And the GOP’s bluster at CPAC belies a big question: Amid the red-meat speeches and Democrat-bashing, what does the GOP actually stand for beyond bromides about smaller government and muscular foreign policy? Will key independents ultimately buy into the party’s newfound fiscal discipline – or be turned off by what critics call the wingnut factor?
Listening to Minnesota Gov. Tim Pawlenty urge Americans to emulate Tiger Woods’s wife Elin Nordegren and “take a 9-iron and smash the window out of big government,” critics like Gail Collins at the New York Times and Mike Lux at the Huffington Post point out how too many CPAC Republicans revel in violent imagery to get their points across.
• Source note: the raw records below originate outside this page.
{"compound": "β-Si3N4(0001) with 6.0 NH2 and 6.0 NH per nm²", "system": "C atom (bonded to 3 H and B; one of 3 alike) of intact adsorbed BMe3, coverage 0.67 per nm²", "method": "PBEsol ΔSCF on r2SCAN+rVV10 geometries", "remark": "not checked against measurements", "core-level C 1s binding-energy shift (relative to C bonded to 3 H and B in gaseous BMe3) [eV]": -2.85}
{"compound": "clean amorphous InGaZnO4 surface", "system": "C atom (bonded to H and 2 C) of intact adsorbed hexafluoroacetylacetone (enol), surface coverage 0.86 nm⁻²", "method": "r2SCAN ΔSCF on r2SCAN+rVV10 geometries", "remark": "not checked against measurements; one small patch, and a learned potential made the glass; at best metastable, as a reacted form is lower; a bond of the surface opens", "C 1s core-level shift relative to C bonded to H and 2 C in gas-phase Hhfac [eV]": -1.29, "initial-state part of the C 1s shift (relative to C bonded to H and 2 C in gaseous Hhfac) [eV]": 0.02, "final-state (screening) part of the C 1s shift (relative to C bonded to H and 2 C in gaseous Hhfac) [eV]": -1.31}
{"compound": "Si", "system": "C-H pair (C_i–H_i), charge +1, atom: C with 1 H at 1.10 Å and 3 Si at 1.80 to 1.92 Å, part of the defect", "method": "PBEsol ΔSCF on r2SCAN geometries", "remark": "such values missed their lab check; one k-point can split like atoms by about 0.3 eV", "C 1s BE shift referenced to the carbon-on-silicon defect with charge 0 [eV]": -0.51}
{"compound": "(101) face of alpha-cristobalite SiO2 carrying 4.9 hydroxyls per square nanometre as single silanols", "system": "C atom (in C12H31AlN3; bonded to 3 H and C; 1.6 Å above the adsorbate-free surface's top heavy atom; one of 3 alike) of reacted Al(NEt2)3 (turned into C12H31AlN3 (with H from the slab, on O)), surface coverage 0.61 nm⁻²", "method": "HSE06 ΔSCF on r2SCAN+rVV10 geometries", "remark": "not checked against measurements; other products may be lower", "core-level C 1s binding-energy shift (relative to C bonded to 3 H and C in gaseous Al(NEt2)3) [eV]": -0.06}
{"compound": "clean RuAl(110) surface", "system": "C atom (bonded to H and 2 C; one of 4 alike) of intact adsorbed MgCp2, surface coverage 1.00 nm⁻²", "method": "PBEsol ΔSCF on r2SCAN+rVV10 geometries", "remark": "not checked against measurements; partly dissociated, with a bond stretched by over 18%; at best metastable, as a reacted form is lower", "core-level C 1s binding-energy shift (relative to C bonded to H, 2 C and Mg in gaseous MgCp2, after adding the adsorbate-free surface's work function) [eV]": -1.30}
{"compound": "pristine Pt(111)", "system": "C atom (in C10H9Ru; bonded to H, 2 C and Ru; one of 9 alike) of the adsorbed product of the step RuCp2 → C10H9Ru* + H* (RuCp2 dissociates at a C-H bond of a ring), surface coverage 0.94 nm⁻²", "method": "PBEsol ΔSCF on r2SCAN+rVV10 geometries", "remark": "not checked against measurements; the program warned about the relaxation's electronic state; the product may have lower forms; a charge-transfer final state, so the main line may lie higher", "C 1s core-level shift relative to C bonded to H, 2 C and Ru in gas-phase RuCp2 (adsorbate-free surface's work function added) [eV]": 0.51}
{"compound": "clean Si-Co-Si trilayer-terminated CoSi2(111)", "system": "C atom (bonded to H, O and 2 C) of intact adsorbed AlMe2(OiPr), surface coverage 0.91 nm⁻²", "method": "RPBE ΔSCF on r2SCAN+rVV10 geometries", "remark": "not checked against measurements; at best metastable, as a reacted form is lower", "core-level C 1s binding-energy shift (relative to C bonded to H, O and 2 C in gaseous AlMe2(OiPr), after adding the adsorbate-free surface's work function) [eV]": -0.65}
{"compound": "pristine Ru(0001)", "system": "C atom (bonded to 3 H and C) of intact adsorbed BuNH2, surface coverage 0.99 nm⁻²", "method": "r2SCAN ΔSCF on r2SCAN+rVV10 geometries", "remark": "not checked against measurements", "core-level C 1s binding-energy shift (relative to C bonded to 3 H and C in gaseous BuNH2, after adding the adsorbate-free surface's work function) [eV]": -0.93, "initial-state part of the C 1s shift (relative to C bonded to 3 H and C in gaseous BuNH2, after adding the adsorbate-free surface's work function) [eV]": 1.21, "final-state (screening) part of the C 1s shift (relative to C bonded to 3 H and C in gaseous BuNH2, after adding the adsorbate-free surface's work function) [eV]": -2.14}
{"formula": "PdPtCo2O4", "sg": "C2/m, no. 12", "xc": "SevenNet-l3i5 (machine-learned potential)", "remark": "without LO-TO splitting", "highest Γ-point phonon frequency [1/cm]": 797}
{"formula": "ZrSnS4", "case": "isolated sheet, +3% in-plane uniaxial strain perpendicular to the shortest lattice vector", "xc": "PBEsol", "remark": "without LO-TO splitting", "highest Γ-point phonon frequency [1/cm]": 340}
{"formula": "zinc-blende InAs", "sg": "F-43m", "xc": "PBEsol+D3(BJ)-ATM", "remark": "without LO-TO splitting", "highest Γ-point phonon frequency [1/cm]": 216, "experiment": "highest zone-centre phonon = 218.7 cm⁻¹ (zinc blende, 300 K, micro-Raman backscattering)"}
{"formula": "Ti", "sg": "P6/mmm", "xc": "PBE", "remark": "without LO-TO splitting", "highest Γ-point phonon frequency [1/cm]": 212}
{"formula": "SnGe2Te3", "sg": "I4/mmm, no. 139", "xc": "SevenNet-0 (machine-learned potential)", "remark": "without LO-TO splitting", "highest Γ-point phonon frequency [1/cm]": 102}
{"formula": "IrCuAl2", "sg": "P4/mmm", "case": "-2% biaxial strain in the (100) plane", "xc": "PET-OMat-S (machine-learned potential)", "remark": "without LO-TO splitting", "highest Γ-point phonon frequency [1/cm]": 369}
{"formula": "Si2GeSn", "sg": "Pmm2", "case": "+1.5% shear strain between [100] and [001]", "xc": "GFN1-xTB (tight binding)", "remark": "without LO-TO splitting", "highest Γ-point phonon frequency [1/cm]": 458}
{"formula": "ReO3-type WO3", "case": "+1.6% equibiaxial strain in (110)", "xc": "LDA", "remark": "without LO-TO splitting", "highest Γ-point phonon frequency [1/cm]": 580}
{"formula": "MgPb2S2Se", "sg": "Imm2, no. 44", "xc": "PET-OMat-S (machine-learned potential)", "remark": "without LO-TO splitting", "highest Γ-point phonon frequency [1/cm]": 234}
{"formula": "vacancy-ordered double perovskite Rb2TeCl6", "xc": "PBE", "remark": "without LO-TO splitting", "highest Γ-point phonon frequency [1/cm]": 277, "experiment": "highest zone-centre phonon = 300 cm⁻¹ (powder, Raman)"}
{"formula": "Zn2SiGeP4", "sg": "Pc, no. 7", "xc": "MACE-MPA-0 (machine-learned potential)", "remark": "without LO-TO splitting", "highest Γ-point phonon frequency [1/cm]": 422}
{"formula": "B2 CoAl", "sg": "Pm-3m, no. 221", "xc": "PBE", "remark": "without LO-TO splitting", "highest Γ-point phonon frequency [1/cm]": 328}
{"formula": "ordered AlSb0.5As0.5", "sg": "P-4m2, no. 115", "xc": "r²SCAN", "remark": "without LO-TO splitting", "highest Γ-point phonon frequency [1/cm]": 366}
{"formula": "K2NaGaAs2", "sg": "Ibam, no. 72", "xc": "PBEsol", "remark": "without LO-TO splitting", "highest Γ-point phonon frequency [1/cm]": 225}
{"formula": "low quartz (SiO2)", "xc": "PBE", "remark": "without LO-TO splitting", "highest Γ-point phonon frequency [1/cm]": 1138, "experiment": "highest zone-centre phonon = 1157 cm⁻¹ (1.5 K, infrared reflectivity fit)"}
{"formula": "PdNiSi2", "sg": "P21/m, no. 11", "xc": "PET-OMat-S (machine-learned potential)", "remark": "without LO-TO splitting", "highest Γ-point phonon frequency [1/cm]": 401}
{"formula": "hexagonal-diamond Ge", "sg": "P63/mmc", "case": "at 3 GPa", "xc": "AM05", "remark": "without LO-TO splitting", "highest Γ-point phonon frequency [1/cm]": 303, "experiment": "Ge (4-layer polytype, P63/mmc) at ambient pressure: highest zone-centre phonon = 299 cm⁻¹ (powder, Raman)"}
{"formula": "K3CuCr2O8", "sg": "P-3m1, no. 164", "xc": "PBE", "remark": "without LO-TO splitting", "highest Γ-point phonon frequency [1/cm]": 948}
{"formula": "PtNiAl3", "sg": "P3m1, no. 156", "xc": "PET-OMat-S (machine-learned potential)", "remark": "without LO-TO splitting", "highest Γ-point phonon frequency [1/cm]": 370}
{"formula": "In4Al2P3As3", "sg": "Pmm2, no. 25", "xc": "PBEsol", "remark": "without LO-TO splitting", "highest Γ-point phonon frequency [1/cm]": 392}
{"formula": "W3Mo4", "sg": "R3m, no. 160", "xc": "PET-OMat-S (machine-learned potential)", "remark": "without LO-TO splitting", "highest Γ-point phonon frequency [1/cm]": 215}
{"formula": "Y6InC2Pb", "sg": "P4/mmm", "xc": "PET-OMAD-S (machine-learned potential)", "remark": "without LO-TO splitting", "highest Γ-point phonon frequency [1/cm]": 494}
{"formula": "α-SnO", "sg": "P4/nmm, no. 129", "xc": "PBE+D3", "remark": "without LO-TO splitting", "highest Γ-point phonon frequency [1/cm]": 454}
{"formula": "ZrSiS", "sg": "P4/nmm, no. 129", "xc": "PBE", "remark": "without LO-TO splitting", "highest Γ-point phonon frequency [1/cm]": 343, "experiment": "highest zone-centre phonon = 347 cm⁻¹ (tetragonal PbFCl-type, single crystal, 300 K, Raman spectroscopy)"}
{"formula": "ZnSiN2", "sg": "R3m, no. 160", "xc": "SevenNet-l3i5 (machine-learned potential)", "remark": "without LO-TO splitting", "highest Γ-point phonon frequency [1/cm]": 1022}
{"formula": "TiN", "case": "ε = +2% along [001], all other strain components zero", "xc": "SevenNet-l3i5 (machine-learned potential)", "remark": "without LO-TO splitting", "highest Γ-point phonon frequency [1/cm]": 478}
{"formula": "zinc-blende GaSb", "sg": "F-43m", "case": "+3% uniaxial strain along [111], other dimensions held", "xc": "LDA", "remark": "without LO-TO splitting", "highest Γ-point phonon frequency [1/cm]": 220, "experiment": "GaSb (F-43m): highest zone-centre phonon = 226 cm⁻¹ (by Raman scattering, on a bulk sample)"}
{"formula": "HfNbC2", "sg": "P-6m2", "xc": "PBE", "remark": "without LO-TO splitting", "highest Γ-point phonon frequency [1/cm]": 656}
{"formula": "ScHf2TaO8", "sg": "I-4, no. 82", "xc": "MACE-MPA-0 (machine-learned potential)", "remark": "without LO-TO splitting", "highest Γ-point phonon frequency [1/cm]": 788}
{"formula": "rhombohedral GeTe", "case": "+3% equibiaxial strain in (0001)", "xc": "PBE", "remark": "without LO-TO splitting", "highest Γ-point phonon frequency [1/cm]": 119, "experiment": "unstrained GeTe (rhombohedral, R3m): highest zone-centre phonon = 140 cm⁻¹ (A1 mode, Raman)"}
{"formula": "ordered Si0.5Sn0.5", "sg": "Pmma, no. 51", "case": "+1.5% biaxial strain in (001), no Poisson relaxation", "xc": "PBE", "remark": "without LO-TO splitting", "highest Γ-point phonon frequency [1/cm]": 370}
{"formula": "ordered Ga0.5Al0.5P", "sg": "P-4m2, no. 115", "case": "+0.75% [100] uniaxial strain", "xc": "PBE", "remark": "without LO-TO splitting", "highest Γ-point phonon frequency [1/cm]": 423}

“While there has always been a crazy streak in the conservative movement … the most wild extremists have never taken over the movement lock, stock and barrel before,” writes Mr. Lux. “Today they are thoroughly in control.”
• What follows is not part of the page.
With r2SCAN meta-GGA, we obtain for Hg₄S₂SeTe (P3m1) (lattice fixed to that of Cd₄S₂SeTe) (remark: without LO-TO splitting) a maximum zone-center phonon frequency (no LO-TO splitting) of 271 cm-1. Calculations on B₂NP (P-6m2) (at 3 GPa) with PBE+D3(BJ) yield a lowest zone-centre optic mode frequency (negative when imaginary) of -277.4 cm-1. Calculations on TiAlO₃ (R-3) with DFT (PBEsol) yield a magnetic moment of 0.2 μB/atom. With SevenNet-0 (machine-learned potential), we obtain for WVO₄ (Cmmm) (remark: doubtful: it relaxed to a cell whose proportions differ from the given one's by over 8%) an isotropic shear modulus μ (Hill approximation) of 49.61 GPa, a polycrystalline Young's modulus (Hill) of 136.5 GPa, a VRH Poisson's ratio of 0.376, a v_L (polycrystal) of 5.887 km/s, a transverse elastic wave velocity in the polycrystal of 2.624 km/s and a θ_D from the mean sound velocity of 390.8 K. Calculations on KH₂PO₃Te (Cm) (+1.2% [010] uniaxial strain) with HSE06@PBE yield a calculated minimum direct band gap of 4.143 eV. With DFT (PBE), we obtain for a sheet of InB2N3 (+3% uniaxial strain in its plane, at right angles to a shortest lattice vector, other dimensions held) a strain energy of 17.49 meV/atom and a 2D uniaxial stress σ (positive in tension) of 5.413 N/m. With HSEsol+SOC, we obtain for GaAlSb₂ (P3m1) a calculated minimum direct band gap of 0.585 eV. Calculations on IrMn (C2/m) (under biaxial strain of -1.5% in the (001) plane) with DFT (PBEsol) yield a N(E) within ~0.4 eV of E_F of 0.941 states/eV per atom, a maximum local spin moment of 2.344 μ_B, a strain energy of 9.686 meV/atom and an average in-plane normal stress (+ tensile, − compressive) of -8.133 GPa. Calculations on ScTiCu2 (P4/mmm) (-3.6% biaxial strain in the (001) plane) with PBE+D2 (remark: doubtful) yield an average in-plane normal stress (+ tensile, − compressive) of -5.622 GPa. Calculations on hcp Ag (P6₃/mmc) with EAM (force field) yield an elastic constant C44 of 22.19 GPa, a VRH Poisson's ratio of 0.369, a v_L (polycrystal) of 3.733 km/s, a transverse elastic wave velocity in the polycrystal of 1.700 km/s and a θ_D from the mean sound velocity of 221.0 K. Experimentally, Ag (Fm-3m) has a longitudinal speed of sound of 3.6 km/s (isotropic), a transverse speed of sound of 1590 m/s, or 1.59 km/s (from measured elastic properties) and a Debye temperature of 220 K (approximate value). Experimentally, Ag (fcc, Fm-3m) has a Poisson's ratio of 0.37 (298 K). With DFT (PBEsol), we obtain for MoCrB₈ (C2/m) (-0.8% [010] uniaxial strain) a N(E) within ~0.2 eV of E_F of 0.095 states/eV per atom, a strain energy of 0.791 meV/atom and a longitudinal stress in uniaxial tension (+) or compression (−) of -3.703 GPa. Calculations on Hf₂Zr₃TiN₆ (P3m1) (under biaxial strain of -3.6% in the (0001) plane) with WC yield a N(E) within ~0.4 eV of E_F of 0.319 states/eV per atom. Calculations on TiNb₂N₃ (C2/m) (under biaxial strain of +0.5% in the (001) plane) with DFT (PBEsol) yield a maximum distance from Ti to its first-shell neighbors of 2.129 Å and a perpendicular strain ε_⊥ along the (001) normal of -0.394 %. Calculations on O'3-NaNiO₂ (C2/m) with DFT (PBE) yield an a-axis lattice constant of 5.463 Å, a cell parameter along the b axis of 2.865 Å, a c of 5.615 Å, a density of 4.608 g/cm³, a ⟨d_NN⟩ of 2.024 Å and an angle β between the conventional lattice vectors a and c of 111.2 deg. When NaNiO2 (C2/m) is measured, a = 5.321, b = 2.844, c = 5.582 Å (powder diffraction, on the paper's own axes) and the density is 4.72 g/cm³ (monoclinic low-temperature form). With r2SCAN meta-GGA, we obtain for Hg₆SeSTe₄ (C222) (remark: doubtful) a formation energy from the elements of -0.2 eV per atom. With GLLB-SC, we obtain for GeSi₅ (Imm2) (+2.4% shear deformation between [100] and [001]) an orientationally averaged effective hole mass (harmonic average) of 0.226 m₀. With rSCAN, we obtain for a two-dimensional crystal of SnPtSe₄ an ionisation energy of 5.8 eV. Calculations on Zn5S3SeTe (Imm2) with DFT (PBE) yield a volume of 23 A^3/atom. With r2SCAN meta-GGA, we obtain for ZrNbN₂ (P-3m1) a N(E) within ~0.4 eV of E_F of 0.393 states/eV per atom. With optB88-vdW, we obtain for Sn₄Si₃C (P3m1) a calculated band gap E_g of 0.0 eV. With SevenNet-l3i5 (machine-learned potential), we obtain for Cd₂SSe (P3m1) (under biaxial strain of +0.75% in the (0001) plane) a lowest zone-centre optic mode frequency (negative when imaginary) of 39.07 cm-1. Calculations on β-Si₃N₄ (+1.5% shear deformation between [11-20] and [1-100]) with GFN1-xTB (tight binding) yield an orientationally averaged effective hole mass (harmonic average) of 1.701 m₀, a strain energy of 0.643 meV/atom and a shearing stress of 1.212 GPa. With HSE06@PBE, we obtain for c-BP a calculated minimum direct band gap of 4.313 eV. In experiments on BP (F-43m), the smallest direct gap is 4.25 eV (film, photo- and electroreflectance). With DFT (PBEsol), we obtain for NdRh₃C (Pm-3m) (remark: doubtful) a N(E) within ~0.2 eV of E_F of 0.163 states/eV per atom.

And Obama himself seemed to sense the divide between partisan cheerleading and dire realities in Washington this morning when he invited Republicans to a healthcare summit but added, “I don't want to see this meeting turn into political theater.”
More middle-of-the-road critics say Republicans are ultimately hawking the same tired small government message, seemingly oblivious to the fact that deficit reduction may require tax increases along with spending cuts.
“Intellectually honest conservatives are homeless,” writes the Atlantic’s Marc Ambinder.